The best evidence that WIF are one of the main factors controlling flow in reservoirs is the insensitivity of injection pressure to injection rates. With our experience, in hundreds of waterfloods, we have frequently observed this phenomenon in the field data. If fluid flow depended on diffusive Darcy flow alone, we would expect higher injection rates with higher injection pressures. However, it is common to observed relatively constant injection pressures over a wide range of water injection rates. Rapid well communication and changes in water cuts that vary with injection rates also support an interpretation of high permeability induced fractures between injector and producer. In some reservoirs, interwell tracer data can be used to determine the influence of induced fracture features. The interwell tracers usually show very fast water movement.

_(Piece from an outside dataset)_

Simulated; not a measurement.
{"formula": "SrCaAgSb", "space_group": "F-43m", "property": "electronic permittivity and Born charges", "method": {"name": "HSE06 perturbation theory, with the ions held, on the structure from r²SCAN+rVV10", "program": "dft", "known_error": "In our tests of HSE06 on 19 crystals without moments, the electronic permittivity was typically 2% from the measured one, and at worst 35% too low."}, "notes": ["The indices and the reflectance, at normal incidence, hold well below the gap and above the vibrations, and the polarisability is by Clausius and Mossotti's relation.", "The structure's stability wasn't tested in HSE06.", "The values leave out spin–orbit coupling."], "caution": "Some of these results are doubtful; see the notes after them.", "values": {"electronic_permittivity": 46.5, "refractive_index": 6.82, "principal_refractive_indices": [6.816, 6.816, 6.816], "birefringence": 0.0, "reflectance_below_the_gap": 0.554, "electronic_polarisability_Å3_per_formula_unit": 25.5, "electronic_permittivity_tensor": [[46.5, 0, 0], [0, 46.5, 0], [0, 0, 46.5]], "born_charges_e": [{"site": "Sr", "mean": 3.23}, {"site": "Ca", "mean": 2.96}, {"site": "Ag", "mean": -0.16}, {"site": "Sb", "mean": -6.02}]}, "structure": {"cell": {"a": 7.694}, "sites": [["Sr", "4a", 0, 0, 0], ["Ca", "4b", 0.5, 0.5, 0.5], ["Ag", "4c", 0.25, 0.25, 0.25], ["Sb", "4d", 0.75, 0.75, 0.75]], "relaxed_in": "r²SCAN+rVV10", "starting_structure": "a calculated one from the Alexandria database"}, "ground_state": {"method": "r²SCAN+rVV10", "program": "dft", "energy_above_hull_meV_per_atom": 113, "magnetic_order": "none"}, "notes_on_the_results": {"notes": ["The field's first k-mesh was too coarse, so HSE06's response is from a finer one.", "Where the gap without exact exchange is narrow or closed, as it is here, HSE06's electronic permittivity can be far off.", "The remaining notes are on the crystal's structure and ground state.", "In r²SCAN+rVV10, a gap as narrow as this crystal's is often half the real one, or less."]}, "run_times": {"this_property": ["HSE06 single point (4 atoms, 4×4×4 k-mesh): 9 s on 16 vCPUs (Intel Xeon).", "HSE06 DFPT permittivity and Born charges with their ground state (4 atoms, 4×4×4 k-mesh, 14×14×14 k-mesh for the field's response in a reduced basis, 3×3×3 k-mesh for the exact exchange in that response): 5.3 min on 16 vCPUs (Intel Xeon).", "HSE06 DFPT permittivity and Born charges with their ground state (4 atoms, 7×7×7 k-mesh, 14×14×14 k-mesh for the field's response in a reduced basis, 22×22×22 k-mesh for the sum of the electric susceptibility, 3×3×3 k-mesh for the exact exchange in that response): 4.6 min on 32 vCPUs (Intel Xeon).", "Together these used 3.9 vCPU-hours."]}}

Induced fractures in waterfloods and EOR projects can be caused by a number of mechanisms such as but not limited to, pressure depletion, changing pressure regimes, thermal effects, or plugging effects. These fractures can either be beneficial to the reservoir performance or effect performance negatively. Benefits include improved injectivity and increased throughput of the displacing fluid. Negative effects can come in the form of reduced volumetric sweep efficiency, impaired ultimate recovery or injected fluid losses out of zone.
Case studies, theory, and available literature from Western Canada will be reviewed in order to suggest and improve reservoir management strategies for waterfloods. We have completed hundreds of waterflood feasibility, waterflood management and EOR flood studies worldwide and continue to be amazed and humbled by the complexity that many waterfloods and EOR floods exhibit due to induced fracturing. WIF and EOR induced fractures (EIF) are common and should be analysed to optimize production. Growth of the WIF, response to waterflood with the presence of WIF, implication of WIF and reservoir management are the main areas which will be addressed.